There is no “middle” in SME: a clear division between winners and losers has emerged in small and mid-sized businesses, according to a research paper by insurer Zurich and the Economist Intelligence Unit. The gap was built by five years of economic stagnation and volatility, which have forced UK SMEs to significantly adapt their attitude to risk.
The paper, “Adapting in tough times: The growing resilience of UK SMEs” explores what it calls “the biggest risk-management behaviour shift in a generation.”
Some 53 per cent of SMEs spend more time on their business strategy and risk management than they did before the financial crisis. 35 per cent are doing more long-term financial planning, and 33 per cent are scrutinising their business continuity plans more frequently.
By doing so, SMEs have adopted a notable conservatism. Uncertainty about long-term strength and growth prospects are shaking up the sector. The past five years have put a squeeze on SMEs and many do not have the reserves – cash, resources, morale and other mechanisms – nor enough awareness of the full longer term costs they will face, in order to tackle on-going stagnation or volatility.
The research also found that confidence and performance have defined a twin track of “winners and losers” in the UK’s SME economy. The 59 per cent of respondents who are confident about their business outlook have demonstrated a dramatically higher level of performance than the less confident respondents.

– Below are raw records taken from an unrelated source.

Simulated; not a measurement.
{"formula": "BaCu3InS4", "space_group": "Ama2", "property": "Pockels effect", "method": {"name": "r²SCAN perturbation theory for χ⁽²⁾, the Raman tensors, the Born charges and the vibrations at Γ, in a clamped cell at 0 K and at low optical frequency", "program": "The DFT code, with our own scripts for combining those by Veithen, Gonze and Ghosez's formula", "known_error": "The error of these figures isn't known, since our tests against measurement counted no such run."}, "notes": ["Copper's filled 3d levels lie too high in r²SCAN, which often makes the gap far too narrow, so the electrons' response may be several times too large.", "The remaining notes are on the crystal's structure and ground state.", "r²SCAN puts Cu's and Ag's filled d levels too high, so such a compound's gap is typically 0.6 to 1.1 eV too narrow, and can close."], "caution": "Some of these results are doubtful; see the notes after them.", "values": {"largest_r_pm_per_V": null, "largest_n3r_pm_per_V": null, "largest_n3r_over_the_permittivity_along_the_field_pm_per_V": null}, "structure": {"cell": {"a": 10.557, "b": 10.763, "c": 6.684}, "sites": [["Ba", "4a", 0, 0, 0], ["Cu", "4b", 0.25, 0.1126, 0.2976], ["Cu", "8c", 0.1234, 0.2136, 0.5879], ["In", "4b", 0.25, 0.3653, 0.0888], ["S", "4b", 0.25, 0.0754, 0.7508], ["S", "4b", 0.25, 0.4056, 0.7296], ["S", "8c", 0.0738, 0.248, 0.2547]], "relaxed_in": "r²SCAN", "starting_structure": "a calculated one from the Open Quantum Materials Database"}, "ground_state": {"method": "r²SCAN", "program": "dft", "energy_above_hull_meV_per_atom": 12, "magnetic_order": "none"}, "notes_on_the_results": {"notes": ["This run failed a check, so its figures are only in these notes, as calculated, and aren't given as values. The polar vibrations' springs are so weak, above all that of the one at 14 cm⁻¹, that an error of 0.06 eV/Å² in the force constants could change the result by more than a quarter. That vibration's kinetic energy is 89% Cu.", "The electrons' response keeps r²SCAN's own gap, which is about 1.2 eV on its k-mesh, though a mesh can miss the band edges. The cell is clamped, as above its acoustic resonances, so the part that a piezoelectric strain adds is left out.", "r in pm/V, with its electrons' and its ions' parts in brackets, and x, y and z along a, b and c: r₅₁ = −6.70 (+1.09, −7.79), r₁₃ = +1.95 (+1.07, +0.88), r₃₃ = +1.70 (+1.70, 0.00), r₂₃ = −0.75 (+0.60, −1.35), r₄₂ = −0.53 (+0.60, −1.13), and symmetry gives the rest.", "The largest coefficient for any polarisation of the light and direction of the field is 6.94 pm/V, for light polarised at θ = 45° from z and φ = 0° from x, and a field at θ = 75° from z and φ = 180° from x. The clamped permittivity along that field is 14.3.", "Of that coefficient, taken as positive, the electrons give −0.69 pm/V and the ions +7.63. The ions' largest part comes from the vibration at 14 cm⁻¹ (+6.98 pm/V, with its kinetic energy 89% on Cu). With the force constants stiffer by an assumed error of 0.06 eV/Å², the largest r would be about 3.11 pm/V. With them as much softer, it could change far more.", "The electrons' refractive index n at low frequency is 2.689 for light polarised along a, 2.666 along b and 2.666 along c. A field E changes the refractive index n by −n³rE/2.", "The product n³r reaches 133 pm/V, for about the same light and field as r.", "The ratio of n³r to the clamped permittivity along the field reaches 9.38 pm/V, for about the same light and field as r."]}, "run_times": {"this_property": ["r²SCAN DFPT Raman tensors and χ⁽²⁾ with their ground state (18 atoms, 48 k-points, 320-point k-mesh for the density and further k-points of its own for the field's response): 10 min on 16 vCPUs (AMD EPYC).", "r²SCAN DFPT Γ-point phonons, permittivity and Born charges with their ground state (18 atoms, 75 k-points, further k-points of its own for the field's response): 4.4 min on 16 vCPUs (AMD EPYC).", "r²SCAN DFPT Γ-point phonons with their ground state (18 atoms, 256 k-points): 5.2 min on 16 vCPUs (AMD EPYC).", "Together these used 5.2 vCPU-hours."]}}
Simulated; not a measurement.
{"formula": "Mg3HgS4", "space_group": "Pmn2_1", "property": "Seebeck coefficient against doping and temperature", "of": {"carriers": "holes"}, "method": {"name": "Boltzmann equation at a constant relaxation time, on HSE06's bands with spin–orbit coupling, as our own script fitted them to its levels and r²SCAN's", "program": "The DFT code and BoltzTraP2 26.3.1"}, "notes": ["BoltzTraP2 interpolated the bands from 102 k-points that symmetry leaves distinct, and misses further points near the edges by about 1 meV.", "Each mass is that of one parabolic band with as many holes and the same conductivity or Seebeck coefficient.", "The values without an axis are for grains of all orientations side by side.", "While one sign of carrier conducts, the coefficient depends on how the relaxation time changes with energy, and not on its length. The second set of values has scattering in proportion to the density of states, which in doped crystals missed measurements by more, nearly always falling short, and sometimes had the wrong sign.", "Doping only moves the Fermi level in the static crystal's bands, which is crude at 10²¹ per cm³. Phonon drag and polarons are left out, and whether the crystal can be so doped or so heated isn't calculated.", "The remaining notes are on the crystal's structure and ground state.", "The gap in r²SCAN is typically 20 to 30% too narrow, by our tests."], "caution": "Some of these results are doubtful; see the notes after them.", "structure": {"cell": {"a": 8.114, "b": 7.025, "c": 6.585}, "sites": [["Mg", "2a", 0, 0.1684, 0], ["Mg", "4b", 0.2501, 0.6662, 0.0005], ["Hg", "2a", 0, 0.8333, 0.4975], ["S", "2a", 0, 0.1791, 0.6277], ["S", "2a", 0, 0.8351, 0.1064], ["S", "4b", 0.2413, 0.3389, 0.1282]], "relaxed_in": "r²SCAN", "starting_structure": "a calculated one from the Alexandria database"}, "values": {"net_doping_per_cm3": [1e+18, 1e+19, 1e+20, 1e+21], "seebeck_coefficient_microvolt_per_K": {"300 K": [605, 409, 229, 101], "600 K": [731, 533, 339, 163], "900 K": [787, 589, 391, 202]}, "seebeck_coefficient_with_scattering_by_density_of_states_microvolt_per_K": {"300 K": [501, 306, 135, 50], "600 K": [632, 434, 244, 92], "900 K": [703, 505, 310, 133]}, "seebeck_coefficient_by_axis_microvolt_per_K": {"a": {"300 K": [583, 387, 211, 97], "600 K": [720, 523, 330, 161], "900 K": [782, 584, 388, 201]}, "b": {"300 K": [635, 438, 252, 105], "600 K": [744, 546, 350, 166], "900 K": [794, 596, 398, 206]}, "c": {"300 K": [630, 433, 247, 103], "600 K": [739, 541, 345, 163], "900 K": [788, 590, 392, 200]}}, "conductivity_over_relaxation_time_1e18_per_ohm_m_s": {"300 K": [0.016, 0.16, 1.5, 13], "600 K": [0.013, 0.13, 1.3, 11], "900 K": [0.011, 0.11, 1.0, 9.7]}, "conductivity_over_relaxation_time_by_axis_1e18_per_ohm_m_s": {"a": {"300 K": [0.026, 0.25, 2.3, 17], "600 K": [0.018, 0.18, 1.8, 15], "900 K": [0.015, 0.15, 1.4, 13]}, "b": {"300 K": [0.0086, 0.086, 0.87, 9.0], "600 K": [0.0083, 0.083, 0.83, 7.9], "900 K": [0.0072, 0.072, 0.72, 6.7]}, "c": {"300 K": [0.013, 0.13, 1.3, 12], "600 K": [0.012, 0.12, 1.2, 11], "900 K": [0.0099, 0.099, 0.98, 9.1]}}, "fermi_level_below_the_valence_band_top_eV": {"300 K": [-0.11, -0.05, 0.02, 0.12], "600 K": [-0.3, -0.18, -0.05, 0.09], "900 K": [-0.51, -0.33, -0.15, 0.05]}, "conductivity_mass_in_electron_masses": {"300 K": [1.8, 1.8, 1.9, 2.2], "600 K": [2.2, 2.2, 2.2, 2.5], "900 K": [2.7, 2.7, 2.7, 2.9]}, "seebeck_mass_in_electron_masses": {"300 K": [2.4, 2.4, 2.7, 3.6], "600 K": [3.2, 3.2, 3.2, 3.4], "900 K": [3.2, 3.2, 3.2, 3.2]}, "highest_power_factor_over_relaxation_time_1e10_W_per_m_K2_s": {"300 K": 13, "600 K": 30, "900 K": 39}, "doping_at_that_power_factor_per_cm3": {"300 K": 9e+20, "600 K": 1e+21, "900 K": 1e+21}, "seebeck_coefficient_at_that_power_factor_microvolt_per_K": {"300 K": 105, "600 K": 163, "900 K": 202}, "gap_of_these_bands_eV": 3.21}, "ground_state": {"method": "r²SCAN", "program": "dft", "energy_above_hull_meV_per_atom": 29, "magnetic_order": "none"}, "notes_on_the_results": {"notes": ["The bands are r²SCAN's, corrected by a fit to HSE06's own levels at 36 k-points. Near the edges the fit misses a point that is left out of it by about 3 meV, on average.", "The bands have a gap of 3.21 eV, against a gap of 2.66 eV in r²SCAN with spin–orbit coupling.", "Within 0.3 eV of their top, the valence bands have maxima at Γ (one valley), at Γ (one valley, 0.04 eV lower), at Γ (one valley, 0.09 eV lower), at the zone-boundary point k = (0, 0.5, 0) (one valley, with one spin, 0.20 eV lower) and further off at other points. Here k is in the reciprocal axes of the conventional cell. Valleys with a barrier of under 15 meV between them count as one. Where the coupling parts the spins, a valley that is named for a point may lie beside it.", "The highest power factor is sought among the dopings of 10¹⁷ to 10²¹ per cm³ that give the coefficient the carriers' own sign, and leave the Fermi level within 0.5 eV of the gap. At 600 and 900 K it is still rising at one of those limits."], "on_the_method": {"known_error": "In our only tests with gaps over 1 eV in r²SCAN, on three oxides and TiCoSb, whose gaps reach 2.2 eV, it fell short of all 14 measured coefficients, typically by a third."}}, "run_times": {"this_property": ["r²SCAN+SOC single point with band energies, 4 runs (16 atoms, 36 k-points): from 22 s (bands at 6 k-points) to 81 s (bands at 67 k-points) on 16 vCPUs (AMD EPYC), summing to 3.0 min.", "Gaussian-process model of a hybrid's correction to the bands, 3 runs: 1 to 2 s each on 4 vCPUs (Intel Xeon), summing to 4 s.", "HSE06+SOC single point with band energies, 2 runs (16 atoms, 12 k-points, light settings): 3.5 min (bands at 12 k-points) and 5.1 min (bands at 18 k-points) on 32 vCPUs (AMD EPYC).", "BoltzTraP2, band interpolation and Boltzmann transport (16 atoms, 28 bands, 102 irreducible k-points): 5 s on 4 vCPUs (Intel Xeon).", "BoltzTraP2, band interpolation and search for valleys (16 atoms, 28 bands, 102 irreducible k-points): 2 s on 4 vCPUs (Intel Xeon).", "Together these used 5.4 vCPU-hours."]}}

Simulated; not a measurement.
{"formula": "BaGd2ZnO5", "space_group": "Pnma", "property": "the electronic and static permittivities, Born charges and optical vibrations at Γ", "method": {"name": "the dielectric response, starting from the crystal as relaxed in r²SCAN+D4", "program": "our DFT code", "run_in": "r²SCAN+D4, with HSE06's ε∞", "by_quantity": ["birefringence: HSE06, on the structure from r²SCAN+D4, of the electrons alone, at long wavelengths; in size", "electronic permittivity: HSE06, on the structure from r²SCAN+D4", "refractive index: HSE06, on the structure from r²SCAN+D4, of the electrons alone, at long wavelengths"], "in_general": "Perturbation theory gives the electronic permittivity and, except in most magnets, the Born charges. Where it can't take the ground state's functional, another stands in. Harmonic vibrations give the ions' part. Against measurements, r²SCAN's electronic permittivity was typically 5% off (HSE06's 2%), at worst 31% high or 66% low, and the top frequency 3%. Across 120 crystals, r²SCAN's static permittivity was typically 4% off below 20, and 21% above. Our DFT code gives the electrons' response and force constants. A repeat uses VASP. Our own scripts take slopes where runs give only forces or Berry phases, impose symmetry and sum rules, find the modes, and apply Gonze and Lee's formulas."}, "caution": "Some of these results are doubtful; see the notes after them.", "structure": {"cell": {"a": 12.437, "b": 5.755, "c": 7.129}, "sites": [["Ba", "4c", 0.0996, 0.25, 0.0766], ["Gd", "4c", 0.2074, 0.25, 0.6193], ["Gd", "4c", 0.4254, 0.25, 0.8989], ["Zn", "4c", 0.3496, 0.25, 0.3088], ["O", "4c", 0.4006, 0.25, 0.5701], ["O", "8d", 0.0652, 0.505, 0.6686], ["O", "8d", 0.2248, 0.0036, 0.3554]], "relaxed_in": "r²SCAN+D4", "starting_structure": "a measured one from the Crystallography Open Database"}, "values": {"electronic_permittivity": "4.11 (in HSE06, on the structure from r²SCAN+D4)", "static_permittivity": 20.7, "refractive_index": "2.028 (in HSE06, on the structure from r²SCAN+D4)", "birefringence": "0.022 (in HSE06, on the structure from r²SCAN+D4)", "lowest_optical_vibration_at_Γ_in_cm⁻¹": "52 (in r²SCAN+D4)", "highest_vibration_at_Γ_without_the_longitudinal_shift_in_cm⁻¹": "594 (in r²SCAN+D4)", "highest_vibration_at_Γ_with_the_longitudinal_shift_in_cm⁻¹": 599}, "notes_on_the_results": {"notes": ["Our DFT code calculated the vibrations at Γ and the Born charges in r²SCAN+D4, from the forces and the Berry phases with atoms moved, for the relaxed crystal, in its magnetic order. Perturbation theory here doesn't take that functional with spin, so the electronic permittivity is HSE06's, on the same structure. The field's k-mesh was a little too coarse. So the response is corrected by half of the change that PBEsol shows from that mesh to a converged one, since HSE06's electronic permittivity changed by about that share in our tests. Uncorrected, its mean is 4.07. In our tests HSE06's electronic permittivity was 5% below the measured one in MnO, and 7 to 25% below PBEsol+U's in four oxides.", "Electronic permittivity ε∞, with the ions held: 4.16 along a, 4.10 along b and 4.07 along c, with a mean of 4.11. Well below the gap and above the vibrations, the mean gives a refractive index of 2.028, and the birefringence is 0.022.", "Born charges in e, as means over directions, with their range over an element's sites: Ba +2.79, Gd +3.83 to +3.91, Zn +2.12, O −2.57 to −2.50.", "Static permittivity, with the ions free and the cell held: 19.5 along a, 23.4 along b and 19.3 along c, with a mean of 20.7. Of the 16.6 that the ions add to the mean, 2.23 comes from the vibration at 290 cm⁻¹ (kinetic energy 79% O and 14% Zn), 2.04 from that at 209 cm⁻¹ (91% O) and 1.88 from that at 87 cm⁻¹ (44% Ba, 43% O and 12% Gd). The lowest vibration that adds 0.1 or more is at 69 cm⁻¹ (74% Ba and 22% Gd), and adds 0.26. The polar vibrations' mean frequency, weighted by what each adds and taken over inverse squares, is 146 cm⁻¹.", "Optical vibrations at Γ, without the longitudinal shift, run from 52 to 594 cm⁻¹, and number 105. The lowest one's kinetic energy is 51% Gd, 23% O and 19% Ba, and the highest one's 99% O. With the field that a long polar wave brings, the highest frequency in any direction is 599 cm⁻¹, and that vibration's kinetic energy is 92% O.", "For comparison, the crystal was relaxed again and calculated wholly in PBEsol, without dispersion forces. Its volume there is 1.5% smaller. That gives a mean electronic permittivity of 4.92 and a static one of 23.7, with the lowest vibration at 51 cm⁻¹."], "on_the_method": {"caveats": ["Our DFT code calculated the vibrations at Γ and the Born charges in r²SCAN+D4, from the forces and the Berry phases with atoms moved, for the relaxed crystal, in its magnetic order. Perturbation theory here doesn't take that functional with spin, so the electronic permittivity is HSE06's, on the same structure. The field's k-mesh was a little too coarse. So the response is corrected by half of the change that PBEsol shows from that mesh to a converged one, since HSE06's electronic permittivity changed by about that share in our tests. Uncorrected, its mean is 4.07. In our tests HSE06's electronic permittivity was 5% below the measured one in MnO, and 7 to 25% below PBEsol+U's in four oxides."]}}, "run_times": {"this_calculation": ["Our DFT code, r²SCAN+D4 finite-difference Γ-point phonons with their ground state (36 atoms, 16 k-points, spin-polarised): 38 min on 16 vCPUs (AMD EPYC).", "Our DFT code, r²SCAN+D4 single point with Berry-phase polarisation, 33 runs (36 atoms, 32 k-points, spin-polarised): 2.1 to 11 min each on 16 vCPUs, summing to 2.4 h.", "Our DFT code, HSE06 single point (36 atoms, 6 k-points, spin-polarised): 93 s on 16 vCPUs (Intel Xeon).", "Our DFT code, HSE06 DFPT permittivity and Born charges with their ground state (36 atoms, 6 k-points, spin-polarised): 32 min on 32 vCPUs (AMD EPYC).", "Our DFT code, PBEsol single point (36 atoms, 16 k-points, spin-polarised): 36 s on 4 vCPUs (AMD EPYC).", "Our DFT code, PBEsol single point, 2 runs (36 atoms, 80 k-points, spin-polarised): 34 to 48 s each on 16 vCPUs.", "Our DFT code, PBEsol single point with band energies, 8 runs (36 atoms, 80 k-points, spin-polarised): from 50 s (bands at 6 k-points) to 2.4 min (bands at 12 k-points) on 16 vCPUs, summing to 12 min.", "Our DFT code, PBEsol DFPT permittivity and Born charges with their ground state, 2 runs (36 atoms, spin-polarised): 6.2 min (6 k-points) and 12 min (36 k-points, 144-point k-mesh for the field's response in a reduced basis) on 16 vCPUs.", "Our DFT code, PBEsol relaxation (36 atoms, 16 k-points, spin-polarised, 6 steps): 23 s on 16 vCPUs (AMD EPYC).", "Our DFT code, PBEsol DFPT Γ-point phonons, permittivity and Born charges with their ground state (36 atoms, 36 k-points, 144-point k-mesh for the field's response in a reduced basis, spin-polarised): 2.3 h on 16 vCPUs (AMD EPYC).", "Together these used 110 vCPU-hours."]}}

For example, the most confident of those surveyed have achieved admirable growth in turnover in the past two years. Two in five report growth and only 13 per cent report shrinking turnover. But almost one-half of the less confident report shrinking turnover and just nine per cent achieved some growth — the polar opposite trend.
A vicious trend? Richard Coleman, director of SME at Zurich, advises to ensure that a balance exists between risk taking and risk prevention.
“In every market and economic cycle, there exist winners and losers; a natural process of organic firm failure, mergers and business acquisition. However, there now appears to be a growing and divergent turnover gap between these winners and losers. High performers are adapting their operational business model strategy – increasing potential competitive advantages in the long-term. Conversely, the tactical measures of low-performers, such as freezing investment plans, which help to manage business survival today, have the unfortunate feedback loop of undercutting long-term competitive form.”
“This is the potential long-term dynamic – a new post-recovery economy where low-performing SMEs find themselves at a widening disadvantage and in a market of even higher competitive intensity. The good news is that our research demonstrates the green shoots of recovery already emerging.”